6. Support and Documentation
Even in the best of hands, tools will inevitably break or fail to operate in an expected way. It is in these times that the true strength (or weakness) of the organization backing a product is revealed. You’ll want a product that has robust, well-maintained documentation that explains all of the product’s features. You’ll also want access to solution accelerators where you can see how the tool is used to accomplish common tasks in existing applications.
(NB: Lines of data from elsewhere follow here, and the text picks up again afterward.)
{"compound": "triclinic ordered NaAlAs0.75P0.25", "space_group": "P1, #1", "method": "EV93", "electron effective mass [m_0]": 0.35}
{"compound": "tetragonal MgAg2SiO4", "space_group": "I-4, #82", "system": "at a pressure of 6 GPa", "method": "r2SCAN", "cell volume per atom [Å3/atom]": 12.3}
{"compound": "CuMoFe2Pt4", "space_group": "P4/mmm", "system": "+1.5% biaxial strain in the (001) plane, other dimensions held", "method": "PBEsol+DMFT", "largest local d moment surviving at long times in the paramagnet [μ_B]": 2.700, "max. instantaneous d moment [μ_B]": 2.891}
{"compound": "hexagonal SnNaAs", "space_group": "P6_3mc, #186", "method": "TASK", "hole effective mass (harmonic mean over directions) [m_0]": 0.435}
{"compound": "tetragonal Cu4AuCa2As3", "space_group": "P-4m2, #115", "system": "(001)-plane biaxial strain: +2.4%, cell clamped out of plane", "method": "r2SCAN", "remark": "doubtful", "strain energy Es [meV atom⁻¹]": 10.03}
{"compound": "HfSn2S6", "system": "2D form", "method": "r2SCAN", "formation energy [eV atom⁻¹]": -0.90}
{"compound": "Hf5Ir4Co", "space_group": "P4/mmm", "method": "r2SCAN", "remark": "not the ground state", "electronic density of states near the Fermi level (within about 0.2 eV) [states/eV per atom]": 0.582, "spin polarization near the Fermi level [%]": 5.78, "maximum spin magnetic moment on a single atom [μ_B]": 1.681}
{"compound": "AgNiIn2", "space_group": "P3m1", "system": "at 12 GPa", "method": "PET-OMAD-S (machine-learned potential)", "cell volume per atom [Å3/atom]": 16.5}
| Crystal | Symmetry | Theory | Theoretical E_gap [eV] |
|---|---|---|---|
| Na4O4Si | P-1, No. 2 | HSE06 hybrid DFT | 5.04 |
| Ge4P3H7 | P1 | HSE06 hybrid DFT | 1.39 |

rock-salt scandium monosulfide in Fm-3m, relaxed using the r2SCAN functional | HSE06 + Boltzmann transport with a constant mean free path (remark: the same calculation in r2SCAN missed its lab check) | initial slope dρ_H/dB of the ordinary Hall resistivity at 295 K (negative if electron-like): -1.79 ×10⁻¹⁰ m³/C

formula, symmetry, functional, result
Hf4NiGa, I422, r²SCAN, energy of formation -0.3 eV/atom
NbO2F, P212121, r2SCAN with spin–orbit coupling, valence spin splitting 3 meV; conduction spin splitting 33 meV; conduction spin splitting coefficient α 0.31 eV Å
URh6Pb, P4/mmm, r²SCAN, "electrons per atom (filled shells, U 6d) 3.2; band centre from the Fermi level (filled shells, U 6d) -3.49 eV; electrons per atom (filled shells, U 5f) 2.8; band centre from the Fermi level (filled shells, U 5f) -1.97 eV; electrons per atom (filled shells, Rh 4d) 8.2; band centre from the Fermi level (filled shells, Rh 4d) -2.69 eV"
La2Au4Sn3Ge, P-4m2, r²SCAN, mean Bader basin volume (La) 24.2 Å³; mean Bader basin volume (Au) 25.8 Å³; mean Bader basin volume (Sn) 21.9 Å³; mean Bader basin volume (Ge) 20.0 Å³
C13H17ClN4O3, P-1, HSE, calculated least direct gap 3.25 eV; calculated band gap with spin-orbit coupling 3.23 eV
Sc6MnBi2, P-62m, r²SCAN, states at the Fermi level 0.43 per eV per atom
Ca6CuIn3, P21/m, r²SCAN, mean Bader basin volume (Ca) 17.2 Å³; mean Bader basin volume (Cu) 43.3 Å³; mean Bader basin volume (In) 47.6 Å³
hexagonal GaP, -, r²SCAN, distance to the next valence band 0.00 eV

Calculated properties

CoSi₂ (Fm-3m), fluorite-type structure, in tension along [110], other stresses relaxed | DFT-r2SCAN (remark: past the first instability in r2SCAN) | length of the most stretched Co–Si bond at 15% tensile strain 2.477 Å | length of the most stretched Co–Si bond at 16.2% tensile strain 2.495 Å | length of the most stretched Co–Si bond at 16.9% tensile strain 2.504 Å | length of the most stretched Co–Si bond at 17.2% tensile strain 2.509 Å | length of the most stretched Co–Si bond at 17.5% tensile strain 2.511 Å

Calculated properties

Calculations on monoclinic AgCu3Se2 (C2/m) with r2SCAN meta-GGA yield a mean distance from the Ag site to its 20 nearest neighbours of 3.532 Å.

Finally, you’ll want an organization you can turn to for personal support when debugging fails or when something breaks. Having access to technical members of the product’s development team who can get to the root of the problem is crucial. Kaskada provides documentation of all product features, demos and case studies, and enterprise support for issues that arise in development and production. It is also under active development by a team that is responsive to users’ issues and feature requests, both within an enterprise context and beyond.
Final Thoughts
Committing to an ML tool, particularly something as integral as a feature engine, is not a decision to be taken lightly. Because ML models are built on features, having features that are easily understandable, efficiently computed, scalable, and can accommodate event-based data is imperative for maximizing your efficiency as a data scientist and cementing your value to an organization. Being able to demonstrate value by connecting improvements in business results and KPIs to the models you implement is the key to being promoted and obtaining greater influence and reach within your organization. An excellent feature engine such as Kaskada will enable you to get more done, have an outsized impact in your role, and work to your peak potential.